When business owners get divorced, their spouses often have a valid claim to a portion of the business’s value as a part of their divorce settlement. If an owner doesn’t approach the divorce process with clear priorities and careful planning, they may lose their business entirely, which is rarely a good outcome.
It comes as a surprise to many people that business’s qualify as personal property, just like a vehicle or a family home, although businesses are much more complex and difficult to value. If you are a business owner with divorce in your future, now is the time to begin building a divorce strategy to help ensure that you protect your priorities and land on your feet once the dust settles.
Understanding the risks to your business
Businesses come in many different configurations, and not all businesses are worth saving in a divorce settlement. For instance, if your business is a small operation that does not generate much income and does not employ many people, then you may choose to let it go as a casualty of the divorce process.

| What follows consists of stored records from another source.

InGaSSe (space group R3m), I substituting for Se, 1 in 7 by DFT (LDA) (remark: doubtful: it includes the strain energy of another functional's geometry) -> ΔE_sub 1.16 eV
Pb2STe (space group P3m1), (11-20) surface, 6.5 Å film by DFT-PBE (remark: doubtful: it includes the strain energy of another functional's geometry) -> γ_surf 0.39 J/m²
CuAl7 (space group #12), neutral Cu vacancy, aluminum-rich, 32 atoms/cell by SevenNet-l3i5 (machine-learned potential) -> energy of formation 0.52 eV
Ta2N (space group P-31m), Sb substituting for Ta, 16.7% Sb by DFT-PBE -> a 5.475 Å, c lattice constant 5.007 Å, doped-site bond distance d_avg, averaged over the 3 nearest neighbours 2.600 Å, change in cell volume per atom 6.087 %
Cu6Zn (100) surface (space group #12), 10.3 Å thin film by DFT-PBEsol -> work function φ 4.56 eV
ScLiSn (space group #216), Pb replacing Li, 1-in-8 replacement by DFT-PBE -> ΔE_sub 1.25 eV
FeF2 (space group P42/mnm), (001) surface, 4.2 Å film by DFT-PBE (remark: not the ground state; doubtful: it includes the strain energy of another functional's geometry) -> γ_surf 0.48 J/m²
ZrSi5N8 (space group #82), neutral Si vacancy (site 1 of 2), simulation box of 28 atoms by HSE06@PBE (remark: doubtful) -> calculated widest DOS gap near the Fermi level E_F 1.431 eV
Co5Ag2 (space group #12) by DFT-PBE -> D(E) averaged from about 0.4 eV below to about 0.4 eV above E_F 0.959 states/eV per atom, spin polarisation of the electronic states near the Fermi level -65.80 %, highest spin moment of any atom 1.804 μB
Sc5N4P (001) surface (space group #87), 9.5 Å thin film by DFT-PBE -> average distance from each atom to its closest neighbor 2.212 Å, film thickness measured between the outermost atomic centers 8.225 Å, minimum nearest-neighbour distance 2.148 Å
beta-Sn3N4 (space group P63/m), (0001) surface, 8.6 Å film by DFT-PBE (remark: doubtful: it includes the strain energy of another functional's geometry) -> γ_surf 1.55 J/m²
Cd3ZnS3Se (space group #160), neutral Se-on-S antisite defect, simulation box of 32 atoms by PBEsol+D3 -> calculated widest DOS gap near the Fermi level E_F 0.927 eV, calculated HOMO-LUMO gap 0.927 eV
Ni3Al4 (001) surface (space group #12), 9.1 Å thin film by AM05 (remark: doubtful: it includes the strain energy of another functional's geometry) -> γ_surf 1.76 J/m²
CdZn4Se3Te2 (space group #160) by optB88-vdW (remark: doubtful: it includes the strain energy of another functional's geometry) -> formation energy per atom -0.50 eV/atom
beta-ZrSi (space group Cmcm), (110) surface, 14.0 Å film by DFT-PBEsol -> average distance from each atom to its closest neighbor 2.561 Å, film thickness measured between the outermost atomic centers 12.47 Å, minimum nearest-neighbour distance 2.421 Å
lithium nitride hydride (001) surface (space group #88), 7.4 Å thin film by WC -> IP 2.39 eV
CaMgRh4O8 (space group F-43m) by DFT-r2SCAN (remark: doubtful: it includes the strain energy of another functional's geometry) -> mixing enthalpy with respect to Fd-3m MgRh2O4 and Fd-3m CaRh2O4 15.71 meV atom⁻¹
cuprite-type silver(I) oxide by DFT-PBE -> a 4.811 Å; vs observed: a = 4.7 Å (diffraction)
TiTa2Ge2Si4 (space group #5), neutral Ta vacancy, simulation box of 27 atoms by DFT-PBE -> D(E) averaged from about 0.4 eV below to about 0.4 eV above E_F 0.345 states/eV per atom
Ba3SrNb2O9 (space group #164), F replacing O (6-fold site), 1-in-18 replacement by DFT-PBEsol -> ΔE_sub 0.21 eV
WMoS4 (space group #187), neutral S self-interstitial, -3% biaxial strain in the (0001) plane, 24-atom supercell by PBE+D3(BJ) -> maximum atomic displacement in the host lattice 0.940 Å
BaNi2As2 (space group #12) by PET-OMat-S (machine-learned potential) -> mean atomic volume 20.4 Å3/atom
MgSn2O3 (space group #12) by PBE+D3(BJ) -> average spacing between adjacent layers 4.664 Å
rock-salt LaSb (space group Fm-3m), (001) surface, 9.8 Å film by PET-OMat-S (machine-learned potential) -> γ_surf 0.48 J/m²
TeSe11 (space group #5) by PET-OMAD-S+D3(BJ) (machine-learned potential) (remark: doubtful: it relaxed to a cell whose proportions differ from the given one's by over 8%) -> mean atomic volume 23.0 Å3/atom
rocksalt hafnium monocarbide (110) surface (space group #225), 13.0 Å thin film by DFT-PBEsol -> work function φ 3.66 eV; vs observed: HfC (Fm-3m): work function = 4.63 eV
TiSeS (space group #164), neutral Ti vacancy (next to 6 Se), 24-atom cell, chemical potentials of the pure elements by optB88-vdW (remark: doubtful: it includes the strain energy of another functional's geometry) -> energy of formation 5.31 eV
BiSbSeTe2 (space group #12) by MACE-MPA-0+D3(BJ) (machine-learned potential) (remark: without LO-TO splitting) -> ω_max(Γ) 174 cm-1
cristobalite-like boron phosphate, neutral B self-interstitial, 30-atom cell, chemical potentials of the pure elements by PW91 (remark: doubtful: it includes the strain energy of another functional's geometry) -> energy of formation 3.77 eV
RhCo (001) surface (space group #12), 7.9 Å thin film by DFT-PBEsol -> average distance from each atom to its closest neighbor 2.488 Å, film thickness measured between the outermost atomic centers 6.229 Å, minimum nearest-neighbour distance 2.449 Å
SnSi2Ge3 (space group #119) by DFT-PBEsol -> calculated energy band gap 0.16 eV
Ga2Al2As3Sb (space group R3m), neutral Al-on-Ga antisite (next to 4 As), 32-atom cell, from the pure elements by PET-OMat-S (machine-learned potential) -> energy of formation -0.28 eV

However, in most cases, a business impacts many people outside of the business owner’s home, such as employees and clients, and may also provide a strong source of income once the divorce finalizes. If you believe that your business is a key part of rebuilding your assets in the next season of life, it is wise to build your divorce strategy with this in mind. If you do not protect your business, it may end up on the chopping block during property division.
Do you have protections established?
Many business owners take the precaution of protecting their property with a prenuptial agreement before they marry, while others do not create these protections or acquire the business after they are already married. If you do not have a prenuptial agreement protecting your property, you must have a plan to keep it secure.
In some instances, courts allow owners to classify a business as separate property, if their spouse is not involved in the operation of the business and if the owner keeps their personal and business finances separate. The more that personal and business finances commingle, the stronger a spouse’s claim to an owner’s business.
Sacrificing other assets
You may find that there is no way to avoid including your business in property division, in which case it is important to understand its complete value. A professional business valuation outlines a business’s worth from many perspectives, giving you a full picture of its strengths and weaknesses and ensuring that you do not over-pay when negotiating a fair settlement.
Even if you must include your business as part of your marital property, you may still find ways keep it intact, such as compensating your spouse with other assets or establishing a structured payment plan to compensate them over time if other assets are not available.
Divorce is complicated, but it doesn’t have to be professionally devastating. The sooner that you build a strong, well planned divorce strategy, the sooner that you can refocus your attention on your personal needs, resting assured that your rights in Illinois remain protected.